Air Tightness Test
Having your home properly air sealed is critical to your energy conservation efforts and greatly impacts your utility bills. You can save up to 30% of your energy costs by air sealing multiple points of your home where energy losses occur. Additionally, air leaks are also a major cause of discomfort, moisture problems and even poor air quality.
Where Air Leakage Occurs:
The US Department of Energy shows how much air leakage occurs in various locations of an average American home:
- Ceiling, Walls and Floors – 31%
- Ducts – 15%
- Fireplace – 14%
- Plumbing Penetrations – 13%
- Doors – 11%
- Windows – 10%
- Fans and Vents – 4%
- Electrical Outlets – 2%
These figures provide you with the most important areas to target for air sealing. However, a home energy audit will pinpoint the exact locations of air loss and assess your entire home’s energy consumption and waste, and recommend ways to improve your home’s energy efficiency.
Exterior of Your Home
The exterior of your home is often referred to as the “envelope” or the “shell”. Sealing your home against air infiltration (air leaking in from the outside) and air ex-filtration (air leaking from inside of the house to the outside) helps to reduce your energy expenditures.

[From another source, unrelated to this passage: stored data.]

Task: estimate the r2SCAN+rVV10 result for Na<sub>2</sub>Tb<sub>3</sub>Mg<sub>2</sub>Zr<sub>2</sub>B<sub>8</sub> (space group #164).
Answer: Wulff-shape surface energy Σγ_hkl A<sub>hkl</sub>/ΣA_hkl 0.81 J m⁻², area fraction of the dominant facet family in the Wulff shape 63 %, flatness of the Wulff construction 3.23, elongation of the Wulff shape 1 and energy of formation of a 5 nm nanocrystal -0.456 eV per atom

Task: estimate the r2SCAN meta-GGA result for Sc<sub>4</sub>RuRhPb<sub>2</sub> (space group #123) (face: (0 0 1)).
Answer: Wulff-shape surface energy Σγ_hkl A<sub>hkl</sub>/ΣA_hkl 1.10 J m⁻², flatness of the Wulff construction 1.21, elongation of the Wulff shape 1, Wulff shape sphericity Ψ 0.96, energy of formation of a 5 nm nanocrystal -0.471 eV per atom and area fraction of {001} facets in the Wulff shape 12 %

Task: estimate the r2SCAN+rVV10 result for Rb2NaInBi2 (space group Ibam).
Answer: Wulff-shape surface energy Σγ_hkl A<sub>hkl</sub>/ΣA_hkl 0.31 J m⁻², area fraction of the dominant facet family in the Wulff shape 41 %, flatness of the Wulff construction 1.95, elongation of the Wulff shape 1.02, Wulff shape sphericity Ψ 0.87 and energy of formation of a 5 nm nanocrystal -0.428 eV per atom

Task: estimate the r2SCAN meta-GGA result for Gd<sub>2</sub>O<sub>3</sub> (space group #166).
Answer: Wulff-shape surface energy Σγ_hkl A<sub>hkl</sub>/ΣA_hkl 0.62 J m⁻², area fraction of the dominant facet family in the Wulff shape 54 %, flatness of the Wulff construction 2.61, elongation of the Wulff shape 1, Wulff shape sphericity Ψ 0.74 and energy of formation of a 5 nm nanocrystal -3.526 eV per atom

At the r²SCAN+rVV10 level, orthorhombic Bi2Au2Ca3 [Cmmm] shows a plasma energy along the a direction of 3.53 eV, a plasma frequency for light polarized along b of 3.33 eV, a Drude plasma frequency for E ∥ c of 6.79 eV and a largest plasma energy ħω_p along any direction of 6.79 eV.
According to r²SCAN+rVV10, hexagonal AlNb2B6 [P6/mmm] has a plasma energy along the a direction of 6.01 eV, a plasma frequency for light polarized along b of 6.01 eV, a Drude plasma frequency for E ∥ c of 4.97 eV and a largest plasma energy ħω_p along any direction of 6.01 eV.
At the r²SCAN+rVV10 level, TlSn2Se3 [P-3m1] shows a plasma energy along the a direction of 3.52 eV, a plasma frequency for light polarized along b of 3.52 eV, a Drude plasma frequency for E ∥ c of 3.92 eV and a largest plasma energy ħω_p along any direction of 3.92 eV.
According to r²SCAN+rVV10, trigonal AuGeTe [P3m1] has a plasma energy along the a direction of 7.76 eV, a plasma frequency for light polarized along b of 7.76 eV, a Drude plasma frequency for E ∥ c of 7.22 eV and a largest plasma energy ħω_p along any direction of 7.76 eV.
According to r²SCAN+rVV10, hexagonal Pd2SbTe [P-6m2] has a plasma energy along the a direction of 5.69 eV, a plasma frequency for light polarized along b of 5.69 eV, a Drude plasma frequency for E ∥ c of 5.39 eV and a largest plasma energy ħω_p along any direction of 5.69 eV.
According to r²SCAN+rVV10, rhombohedral InSb2Te4 [R-3m] has a plasma energy along the a direction of 2.89 eV, a plasma frequency for light polarized along b of 2.89 eV, a Drude plasma frequency for E ∥ c of 2.79 eV and a largest plasma energy ħω_p along any direction of 2.89 eV.
According to r²SCAN+rVV10, orthorhombic Bi3Ba2 [Immm] has a plasma energy along the a direction of 2.86 eV, a plasma frequency for light polarized along b of 5.70 eV, a Drude plasma frequency for E ∥ c of 1.04 eV and a largest plasma energy ħω_p along any direction of 5.70 eV.
According to r²SCAN+rVV10, monoclinic Cd2Tl3Na2Te5 [C2/m] has a plasma energy along the a direction of 2.06 eV, a plasma frequency for light polarized along b of 2.29 eV, a Drude plasma frequency for E ∥ c of 0.99 eV and a largest plasma energy ħω_p along any direction of 2.29 eV.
Within PBE0-D3(BJ)/SMD//B3LYP-D4, the aqueous cleavage of the B-O bond of B(OH)2-OSi(OH)3 (a cluster model of borosilicate glass) by water (helped by H2PO4⁻) (with 3 extra explicit water molecules and 1 M etchant, via an associative route) (remark: this method missed its lab check) is found to have an activation free energy at 25 °C (largest rise from the reactants or any earlier minimum) of 24.1 kJ/mol and a log10 of the Eyring rate constant per bond (s⁻¹) at 25 °C and 1 M etchant of 8.6.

Computed values

| formula | space group | functional | ε1 at 633 nm | ε″(633 nm) |
|---|---|---|---|---|
| TaNbWMn | P4mm, no. 99 | r2SCAN | 2.8 | 26 |
| Au6GeBi2 | P-3m1, no. 164 | r2SCAN | -9.1 | 28 |
| LaSc3Ag4 | P4/mmm, no. 123 | r2SCAN | -4.2 | 9.1 |
| MAX-phase Zr2GaC | - | r2SCAN | 1.8 | 17 |
| Cu8Ge | I4/mmm | r2SCAN | -14 | 7.4 |
| Cs2HgTeBr6 | Fm-3m | r2SCAN+rVV10 | -3.8 | 2.9 |
| LaSnOTe2 | P4/nmm, no. 129 | r2SCAN+rVV10 | 9.6 | 5.3 |
| La2PtCuZn4 | Amm2, no. 38 | r2SCAN | -2.0 | 25 |
| Ca2Rh | Fm-3m, no. 225 | r2SCAN | -3.6 | 15 |
| YPtSi2 | Immm | r2SCAN | 7.7 | 16 |
| RhPtSb | F-43m, no. 216 | r2SCAN | -5.0 | 12 |
| Ba2Zn15Al2 | R-3m, no. 166 | r2SCAN | -19 | 44 |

Computed values

- MgTi2Pd3 [P4/mmm]: HSE06 mean atomic volume 15.5 Å³ per atom
- Nb2O5 [C2/m], uniaxial [100] strain of +1.6%, laterally clamped: AM05 calculated direct band gap 2.660 eV [measured: unstrained Nb2O5 (orthorhombic, Pbam): band gap 3.5 eV]
- Ti2Cu [Fmmm]: r2SCAN+SOC mean atomic volume 15.2 Å³ per atom
- PbSn2Se3 [P-3m1]: PET-OMAD-S (machine-learned potential) (remark: without LO-TO splitting) highest phonon wavenumber at q = 0 (without LO–TO splitting) 149 cm^-1
- LaRu2GeP [I4mm], -1% (001) biaxial strain: r2SCAN+D3(BJ)-ATM DOS near EF (about ±0.2 eV) 0.437 states/eV per atom, energy relative to the unstrained structure 3.486 meV/atom, average in-plane stress (tensile positive) -3.111 GPa
- WPtNi [P4/nmm]: GAM E_f -0.02 eV atom⁻¹
- Li3Sr3P2Sb [P-62m]: vdW-DF2 Debye temperature from elastic constants 304.6 K
- NaAsS2 [R-3m]: mBEEF mean atomic volume 19.8 Å³ per atom [measured: NaAsS2 (P21/c): volume 23.00 Å³/atom (diffraction)]
- AuLi4 [I4/mmm], same cell size and shape as AuMg4: MS-B86bl DOS near EF (about ±0.2 eV) 0.373 states/eV per atom
- gamma′-Ni3Al [Pm-3m], +3.6% biaxial strain in the (110) plane: HSE06 lowest optical phonon frequency at Γ (imaginary shown as negative) 189.7 cm^-1
- HfZrPtS6 [P3m1], +1.5% (0001) biaxial strain: rVV10 energy relative to the unstrained structure 5.085 meV/atom, average in-plane stress (tensile positive) 2.456 GPa
- In4Al2AsSb5 [P3m1], +2% (0001) biaxial strain: HSE06 mean atomic volume 32.9 Å³ per atom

DFT results

C4Cr4Y (I4/m, No. 87) by SevenNet-0 (machine-learned potential) → cell volume per atom 10.7 Å^3/atom
Cd2Al2Se3Te2 (P-3m1) by PET-MAD-S 1.6+D3(BJ) (machine-learned potential) → cell volume per atom 26.9 Å^3/atom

Calculations on Fe₃PbSb₂ (#187) with HSE yield a calculated bandgap of 0.00 eV. With TM, we obtain for Be₂TeO (#65) (remark: doubtful: the gap is so narrow that the bands may be crossed or inverted) a calculated bandgap of 0.13 eV. Calculations on Ca3WO6 (P21/c) (+2.4% biaxial strain in the (100) plane) with HSEsol+SOC (remark: without LO-TO splitting) yield a top zone-centre optical mode of 824 cm^-1. As measured, unstrained Ca3WO6 (P21/c) has a highest zone-centre phonon of 810 cm⁻¹ (polycrystal, Raman). With HSE, we obtain for AgCuHfSe3 (Cmcm) a calculated bandgap of 0.97 eV.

{"compound": "trigonal ordered Ba₀.₅Sr₀.₅NiS₃", "space_group": "#164", "system": "superlattice with 2/2 periodicity", "method": "PBEsol+DMFT", "largest long-lived d-shell local moment in the paramagnetic state [Bohr magnetons]": 0.048, "largest instantaneous d-electron local moment [Bohr magnetons]": 1.102}
{"compound": "trigonal CrVN", "space_group": "#162", "system": "superlattice with 2/2 periodicity", "method": "PBEsol+DMFT", "largest long-lived d-shell local moment in the paramagnetic state [Bohr magnetons]": 0.559, "largest instantaneous d-electron local moment [Bohr magnetons]": 2.084, "quasiparticle mass enhancement": 1.525}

{"compound": "iridium oxide (IrO₂)", "system": "atomically thin sheet", "method": "vdW-DF", "E_vac − EF [eV]": 6.8}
At the r2SCAN level, Zr5Ga (P4/mmm) shows a density of states at the Fermi energy of 1.13 per eV per atom.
Crystal	Case	Theory	Remark	Result
Mo(110) slab with a p(2×1) array of O adatoms in threefold-coordinated hollows (½ monolayer)	O atom (in C5MoO5; bonded to C; 3.6 Å above the adsorbate-free surface's top heavy atom; one of 2 alike) of reacted Mo(CO)6 (split into C5MoO5 (on Mo and O) and CO (on Mo)), 0.89 nm⁻² coverage	PBEsol ΔSCF on r2SCAN+rVV10 geometries	its lab check passed, but had no case like this; other products may be lower	O 1s binding energy (referenced to the Fermi level, calibrated to one measured line) 532.72 eV
bare, unpassivated (-111) surface of the monoclinic polymorph of HfO2	O atom (bonded to Mo) of intact adsorbed MoO2Cl2, 0.76 nm⁻² coverage	HSE06 ΔSCF on r2SCAN+rVV10 geometries	its lab check passed, but had no case like this	O 1s core ionization energy (relative to the vacuum level of the surface with no adsorbate, calibrated using one experimental peak) 536.29 eV; O 1s CLS relative to the substrate component 0.81 eV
Computed values

Crystal  Space group  Case  Functional  Remark  Mean spacing of the layers [Å]
Hf2Sn2Se3S5  Cm, #8  -  PBE+D3(BJ)  -  5.872
Bi5SbSeTe8  Cm, #8  -  PBE+D3(BJ)  -  10.04
NbOI2  C2, #5  -  r2SCAN+D3(BJ)  -  7.426
SnPtS2Se2  P2/m, #10  -  PBE+D3(BJ)  -  5.397
SnPtSSe3  C2/m, #12  -  rev-vdW-DF2  -  5.571
CoIrCl6  C2, #5  -  rev-vdW-DF2  -  5.595
SnGeSeTe  Pm  -  rev-vdW-DF2  -  11.61
SnSSe  C2/m, #12  -  PBE+D3(BJ)  -  5.938
Ge5SiAsP5  Cm, #8  -  PBE+D3(BJ)  -  6.084
SnGeSe4  P2/m, #10  -  PBE+D3(BJ)  -  5.919
Ge2SeTe  Pmc21, #26  isolated sheet, 3 ML  r2SCAN+rVV10  doubtful: the cells may differ in a second way, such as a distortion that only some of them made, so their differences needn't come from the stated change  6.020
HfTaSe4  P2/m  -  PBE+D3(BJ)  -  6.089
NbSnS4  P2/m, #10  -  PBE+D3(BJ)  -  5.588
WMoS2Se2  Pm, #6  -  r2SCAN+D3(BJ)  -  6.330
W2MoS3Se3  Cm  -  PBE+D3(BJ)  -  6.244
BiSbSe2Te  C2/m  -  PBE+D3(BJ)  -  9.605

As a builder or homeowner, you can greatly improve your home’s energy efficiency by sealing as many entry points as possible. Check seams between the top of the foundation wall and the wood framing, doors and windows, along baseboards, through electrical receptacles and switches mounted on exterior walls, fireplaces, laundry chutes, attic hatchway doors and pull-down stairs, whole-house fan installations and pipe and wire penetrations.
Interior of Your Home
To ensure that air doesn’t leak from the outside of your home to the inside, check the following:
Baseboards and Floors
Any gaps left between baseboards and hard floors can be filled with latex caulk.
Gaskets
Check switches and electrical outlets – they may feel cold or you may feel a cold draft. You can block these drafts from the inside of your house by installing inexpensive insulated gaskets or air sealing with foam. (Caution: to avoid electrical shock, remove the covers from switches and receptacles only after you have shut off the power.)
Recessed Ceiling Lights
On new construction always use IC-Rated recessed lighting. This allows for insulation to cover the gasketed unit. Older types of recessed lighting can be extremely leaky and difficult to make airtight. Often, the best solution is to build an airtight box of flame-resistant material (i.e. sheet metal or drywall) at least 3 inches larger the light’s housing to cover the portion of the fixture that is in the attic. You will need to pay attention to fire code regulations.
Attic Floor
The top floor ceiling in your home acts as a containment barrier to rising warm air. Any small hole or a gap in that area will create an outlet for warm air to escape. As the air exits through the top floor ceiling, it will create a slight negative pressure inside your house and the air leaving will need to be replaced. That air will come from the outside of the house and will need to be heated –requiring additional use of your furnace, which costs you money. Checking for cracks, holes of small openings in the attic floor will result in substantial energy savings.
Attic
Sealing and insulating your attic is one of the most critical steps to ensuring that your home is properly air sealed. Most attics have insulation which helps reduce heat loss. But it won’t stop the air flow. Insulation can actually conceal cracks, gaps and holes through which the pressurized air from your home is driven into the attic. Check for staining in the insulation, which is an indicator of an air leak.